Opportunities to meet qualifying standards for the Canadian nationals and the Pan Am championships slipped by but Lew wasn’t discouraged.

“I never focussed on the injury as ending my season,” Lew said. “I focussed on getting better.”

Lew set her sights on the B.C. High School championships, which were on same weekend as her 17th birthday.

But even that didn’t happen.

Lew’s first meet back was at one of the biggest stages of her young career, at the Harry Jerome International Classic at Coquitlam’s Percy Perry Stadium.
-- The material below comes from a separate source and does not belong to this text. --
of adatoms, whose chemical potential is numerically unsure by 0.3 eV or more, and which may be far too few for that solid to grow. All four functionals put every checked deposition from a halide, a carbonyl or RuO4 too far uphill, by about half of its enthalpy's mean size, so a lack of growth, or etching, may be false even where they agree.", "doubt": "Any metal from the precursor by itself grows at this compound face's rates, though it would soon cover the face, so such growth may be false. The precursor's carbon has no sink in the model's main runs, so any that stays shuts the face, and limits the growth by assumption. A lack of deposition by the precursor alone, or a window's upper end, is therefore no sign that it's stable. In the other limit, if its carbon can also become graphite with no barrier, which may be too easy, the precursor alone first goes on depositing at 200 °C in rev-vdW-DF2. Only bare C atoms and chains become graphite, so any other fragments can jam the face, and delay that by over 100 K. Growth counts as self-limited at 375 to 650 °C in RPBE, though it's unlimited at a lower temperature. Only thresholds tell the two apart, so it may still rise in step with the dose. In rev-vdW-DF2 at 325 to 400 °C a dose converts or removes nearly all of the main solid in the one layer within reach, so with a deeper reach it might go on.", "rev-vdW-DF2": {"outcomes": {"50 to 75 °C": "no growth of CoSi, with solid SiC favoured", "100 to 175 °C": "self-limited growth, off the film's composition, with solid SiO2 favoured", "200 to 300 °C": "self-limited growth, off the film's composition", "325 °C": "self-limited growth, off the film's composition; a dose converts or removes nearly all of the main solid within reach, so the amounts may depend on that assumed depth", "350 to 425 °C": "unlimited growth, off the film's composition, with solid C favoured; a dose converts or removes nearly all of the main solid within reach, so the amounts may depend on that assumed depth", "450 to 650 °C": "unlimited growth, off the film's composition, with solid C favoured; a dose converts or removes nearly all of the main solid within reach, so the amounts may depend on that assumed depth; the precursor by itself deposits more if its residues can form Co3C (which is unstable to its elements at 300 °C, and so stands for an impure film)"}, "°C": [100, 150, 200, 250, 300, 350, 400], "Co in a cycle": [0.19, 1.8, 8.8, 9.3, 11, 9.7, 9.6], "Si in a cycle": [0.39, 3.5, 18, 19, 22, 19, 19], "Co from the precursor alone, with no sink for its carbon": [0.0061, 0.012, 0.27, 0.25, 1.3, 2.5, 3.5], "Co from the precursor alone, if its residues can form solids, and its carbon graphite, with no barrier": [0.0061, 0.014, 0.82, 12, 79, 520, 2600], "still_changing_in_the_last_cycle": "50 °C", "C left in broken ligands by its first dose": [0.48, 4.7, 12, 12, 13, 14, 14], "at_75_°C_where_the_cycles_give_no_growth": {"left_on_each_nm2": {"Si*": 15, "CO*": 4.8, "Co(CH2CHCH2)(CO)*": 0.11, "Co(CH2CHCH)*": 0.079}, "most_limiting_step": "CO* → CO(g), in the dose and purge of Co(CH2CHCH2)(CO)3. Its barrier on the bare face is 2.08 eV. Made ten times faster both ways, it raises the growth a few cycles later from 0.05 to 0.12, the most of 18 tried that pile up no residue. Over the last 20 of 200 more cycles the mean growth is 0.14 with that haste, and 0.05 without."}}, "r²SCAN+rVV10": {"outcomes": {"50 to 75 °C": "no growth of CoSi, with solid SiC favoured", "100 °C": "no growth of CoSi, with solid SiO2 favoured", "125 to 200 °C": "self-limited growth, off the film's composition, with solid SiO2 favoured", "225 to 250 °C": "self-limited growth, off the film's composition, with solid SiC favoured", "275 to 650 °C": "self-limited growth, off the film's composition"}, "°C": [100, 150, 200, 250, 300, 350, 400], "Co in a cycle": [0.1, 0.77, 6.9, 12, 11, 8.8, 7.0], "Si in a cycle": [0.21, 1.5, 14, 25, 21, 18, 14], "Co from the precursor alone, with no sink for its carbon": [0.0067, 0, 0, 0.066, 0.099, 0.082, 0.19], "Co from the precursor alone, if its residues can form solids, and its carbon graphite, with no barrier": [0.0067, 0.018, 0.0099, 24, 140, 640, 400], "still_changing_in_the_last_cycle": "75 °C", "C left in broken ligands by its first dose": [0.53, 2.6, 7.5, 13, 13, 13, 14], "at_100_°C_where_the_cycles_give_no_growth": {"left_on_each_nm2": {"Si*": 15, "CO*": 4.1, "Co(CH2CHCH2)(CO)*": 0.49, "Co(CH2CHCH2)*": 0.11}, "most_limiting_step": "None was confirmed. Making Co(CH2CHCH2)(CO)3* → Co(CH2CHCH)(CO)3* + H* ten times faster both ways raises the growth a few cycles later from 0.1 to 0.16, the most of 15 tried that pile up no residue, but that gain fades. Over the last 20 of 200 more cycles the mean growth is 0.15 with that haste, and 0.1 without. No other step was followed so long."}}, "optB88-vdW": {"outcomes": {"50 °C": "no growth of CoSi, with solid SiC favoured", "75 °C": "self-limited growth, off the film's composition, with solid SiC favoured", "100 to 150 °C": "self-limited growth, off the film's composition, with solid SiO2 favoured", "175 to 225 °C": "self-limited growth, off the film's composition", "250 to 275 °C": "unlimited growth, off the film's composition, with solid C favoured", "300 °C": "unlimited growth, off the film's composition, with solid C favoured; a dose converts or removes nearly all of the main solid within reach, so the amounts may depend on that assumed depth", "325 to 550 °C": "unlimited growth, off the film's composition, with solid C favoured", "575 to 650 °C": "unlimited growth, off the film's composition, with solid C favoured; the precursor by itself deposits more if its residues can form Co3C (which is unstable to its elements at 300 °C, and so stands for an impure film)"}, "°C": [100, 150, 200, 250, 300, 350, 400], "Co in a cycle": [0.56, 3.6, 8.2, 10, 31, 180, 740], "Si in a cycle": [1.1, 7.2, 16, 20, 62, 370, 1500], "Co from the precursor alone, with no sink for its carbon": [0.0055, 0.029, 0.25, 3.1, 27, 180, 740], "Co from the precursor alone, if its residues can form solids, and its carbon graphite, with no barrier": [0.0055, 0.03, 0.31, 5.9, 38, 290, 1700], "C left in broken ligands by its first dose": [0.7, 8.1, 11, 10, 10, 10, 10], "at_50_°C_where_the_cycles_give_no_growth": {"left_on_each_nm2": {"Si*": 14, "CO*": 5.0, "Co(CH2CHCH2)*": 0.061}, "most_limiting_step": "Co(CH2CHCH2)(CO)3* → Co(CH2CHCH2)(CO)2* + CO*, in the dose and purge of Co(CH2CHCH2)(CO)3. Its barrier on the bare face is 0.27 eV. Made ten times faster both ways, it raises the growth a few cycles later from 0.061 to 0.19, the most of 16 tried that pile up no residue. Over the last 20 of 200 more cycles the mean growth is 0.2 with that haste, and 0.06 without."}}, "RPBE": {"outcomes": {"50 to 100 °C": "no growth of CoSi, with solid SiC favoured", "125 to 175 °C": "no growth of CoSi, with solid SiO2 favoured", "200 to 225 °C": "self-limited growth, off the film's composition", "250 °C": "unlimited growth, off the film's composition, with solid C favoured", "275 to 325 °C": "unlimited growth, off the film's composition", "350 °C": "unlimited growth, off the film's composition; the precursor by itself deposits more if its residues can form Co3C (which is unstable to its elements at 300 °C, and so stands for an impure film)", "375 to 650 °C": "self-limited growth, off the film's composition"}, "°C": [100, 150, 200, 250, 300, 350, 400], "Co in a cycle": [0.0064, 0.022, 0.27, 0.32, 0.32, 0.3, 0.28], "Si in a cycle": [0.013, 0.044, 0.53, 0.65, 0.64, 0.6, 0.56], "Co from the precursor alone, with no sink for its carbon": [0.0075, 0.012, 0.019, 0.13, 0.22, 0.12, 0.041], "the same if its residues can form solids": [0.0075, 0.012, 0.019, 0.13, 0.23, 0.17, 0.071], "Co from the precursor alone, if its residues can form solids, and its carbon graphite, with no barrier": [0.0075, 0.011, 0.021, 0.29, 0.34, 0.33, 0.3], "still_changing_in_the_last_cycle": "50 to 75 °C", "C left in broken ligands by its first dose": [0.93, 0.99, 0.85, 0.79, 0.55, 0.51, 0.52], "at_175_°C_where_the_cycles_give_no_growth": {"left_on_each_nm2": {"Si*": 13, "CO*": 3.0}, "most_limiting_step": "CO* → CO(g), in the dose and purge of SiH4. Its barrier on the bare face is 1.72 eV. Made ten times faster both ways, it raises the growth a few cycles later from 0.1 to 0.29, the most of 33 tried that pile up no residue. Over the last 20 of 200 more cycles the mean growth is 0.29 with that haste, and 0.1 without."}}, "rev-vdW-DF2, if every adsorbate crowds every other": {"50 °C": "no growth of CoSi, with solid SiC favoured", "75 to 100 °C": "no growth of CoSi, with solid C favoured", "125 to 575 °C": "no growth of CoSi", "600 to 650 °C": "no growth of CoSi; the precursor by itself deposits more if its residues can form Co3C (which is unstable to its elements at 300 °C, and so stands for an impure film)"}}, "one_simulated_cycle": {"about": "Cycle 3 of rev-vdW-DF2's simulation at 225 °C, on each nm². Only the largest amounts are given.", "doses": [{"dose": "Co(CH2CHCH2)(CO)3", "gases_given_off_less_taken_up": {"CO(g)": 27, "Co(CH2CHCH2)(CO)3(g)": -9.0, "H2(g)": 6.0, "CH3CHCH2(g)": 1.5, "C2H4(g)": 1.3, "C2H2(g)": 0.58}, "left_after_its_purge": {"Si*": 4.4, "C2*": 2.9, "SiCH2CHCH2*": 2.1, "CH2CHC*": 1.8, "Co(CH2CHCH)*": 0.34}, "change_in_solids": {"CoSi(s)": 8.5, "CoSi2(s)": 0.084}}, {"dose": "SiH4", "gases_given_off_less_taken_up": {"H2(g)": 36, "SiH4(g)": -18, "CH3CHCH2(g)": 2.3, "C2H4(g)": 0.2, "C2H2(g)": 0.074, "SiH3CH2CHCH2(g)": 0.012}, "left_after_its_purge": {"Si*": 15, "C2*": 4.8, "CH2CHC*": 0.45}, "change_in_solids": {"CoSi2(s)": 8.8, "CoSi(s)": -8.5}}, {"dose": "H2", "gases_given_off_less_taken_up": {"H2(g)": -11, "C2H4(g)": 4.3, "CH3CHCH2(g)": 0.47, "C2H6(g)": 0.44, "CH4(g)": 0.15}, "left_after_its_purge": {"Si*": 15}, "change_in_solids": {"CoSi2(s)": 0.043}}]}, "simulated_window_up_to_400_°C": {"rev-vdW-DF2": "none", "r²SCAN+rVV10": "none", "optB88-vdW": "none", "RPBE": "none", "agreement": "No functional has one.", "rev-vdW-DF2, if every adsorbate crowds every other": "none", "self-limited growth, without the window's other conditions": {"rev-vdW-DF2": "100 to 325 °C", "r²SCAN+rVV10": "125 to 400 °C", "optB88-vdW": "75 to 225 °C", "RPBE": "200 to 225 and 375 to 400 °C"}}}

Not only would she be testing the results of all her hard work to come back from her injury in front of thousands of spectators, she’d also be competing against one of her long jump heroes, Canada’s Christabel Nettey.

“It was so mind-blowing to be on the same track as her,” Lew said.
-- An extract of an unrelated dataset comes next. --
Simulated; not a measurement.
{"title": "Selective deposition: binding and first reactions of benzaldehyde on amorphous Si₃N₄ with 4.3 NH₂ and 4.3 NH per nm²", "notation": "A star marks what is bound to the surface. ·H marks a molecule or ligand that has taken up a hydrogen.", "series": [{"series": "Selective deposition: benzaldehyde on each surface", "what_changes": "the surface"}, {"series": "Selective deposition: each inhibitor on amorphous Si₃N₄ with 4.3 NH₂ and 4.3 NH per nm²", "what_changes": "the inhibitor"}], "method": {"slab": "The slab was cut from a glass that learned NEP potentials quenched from the melt, and that r²SCAN+rVV10 relaxed to zero stress. Its lower part is held, and the cut bonds there are capped with H. The learned PET-MAD-S 1.6 annealed both the glass and the slab's top, and r²SCAN+rVV10 then chose among several forms. For this record DFT relaxed all but the 39 held atoms of the slab's 105 (Si₃₁N₄₆H₂₈), in a periodic cell of 10.73 by 10.87 Å at 87° (1.16 nm²) that is 30 Å high.", "dft": "Plane-wave PAW DFT, with a cutoff of 540 eV (around which the plane waves fade out), the Γ point alone, Gaussian smearing of 0.01 eV and a dipole correction. Each gas is one molecule in a box, at the same cutoff. Structures were converged on r²SCAN+rVV10's own forces, to 0.03 eV/Å unless a doubt says otherwise, by our optimiser, in which a learned potential only chooses the next point. Each energy is then a single point with a search for lower electronic states, magnetic ones included. The values in HSE06-D3(BJ), optB88-vdW, rev-vdW-DF2 and ωB97M-V are such single points on r²SCAN+rVV10's structures, and not those methods' own minima or saddles.", "search_for_poses": "Poses of the whole molecule were proposed by the learned potential PET-MAD-S 1.6.0 and another learned potential, from 240 starts and by brief heating. DFT relaxed 7 of the lowest. The bound state is the lowest that stayed whole, of those and of the reactions' own starts, and a lower one may exist.", "search_for_reactions": "The sorts of reaction were chosen by rule, from the molecule's groups and the face's sites. Each was searched with the potential PET-MAD (PET-MAD-S 1.6, learned from r²SCAN without spin), with D3(BJ) added, from many docked starts at a few sites of each kind and from the lowest poses, by climbing from half-made bonds and by driving them. A second search with a learned potential proposed further paths. DFT followed the likeliest paths of the likeliest sorts, going by their tops and by how firmly their products are held. A product is its own path's, and a lower one may lie at another site. A saddle has a negative curvature in DFT, and was followed down on both sides. No barrier was searched for between the gas, the bound state and a path's own start. A lower path, or another reaction altogether, may exist.", "warnings": "The optimiser's points go through the program's interface for dynamics, which can warn of a trajectory's energy whenever the search jumps to an unrelated structure. A real change of electronic state at a given structure shows against its single point, and is then listed as a doubt.", "states": "All of these are r²SCAN+rVV10's, unless a key names another method. An atom's number is its place in the cell, and a bonded neighbour is any atom within about 1.3 times the sum of the covalent radii, which at a saddle can be a mere contact. Energies count from the surface before the step, with any arriving gas far away. An imaginary wavenumber is from DFT's curvature along a direction that the optimiser's model gave, so its size is a lower limit. A slab's gap and edges are those of the whole thin slab at its k-points, surface states and underside included, so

Her leap of 5.59 metres placed her fifth.

But more importantly, Lew said, the experience of competing alongside top athletes like Nettey, Andre de Grasse and Damian Warner inspired her to keep moving forward despite her injury.

“You know that part of sports is getting injured, but they’ve also overcome injuries and still had success,” Lew said.

At the Trevor Craven Memorial track and field meet in Burnaby on July 7 to 8, Lew jumped 5.84 metres.

A week after that she won her age bracket at the BC Athletics 2017 track and field jamboree back at Percy Perry Stadium.

Heading into her final year competing at the high school level, Lew said the experience of battling back from a tough injury has made her a better athlete.

“The foundation is there,” she said. “Once I set my mind to a goal, I know I can achieve it.”

Her mom hopes it’s made her a stronger person.

“You have to learn to adapt and be flexible,” Chin said. “The discipline it takes to tweak, refine and participate in sports, it transfers into all aspects of life.”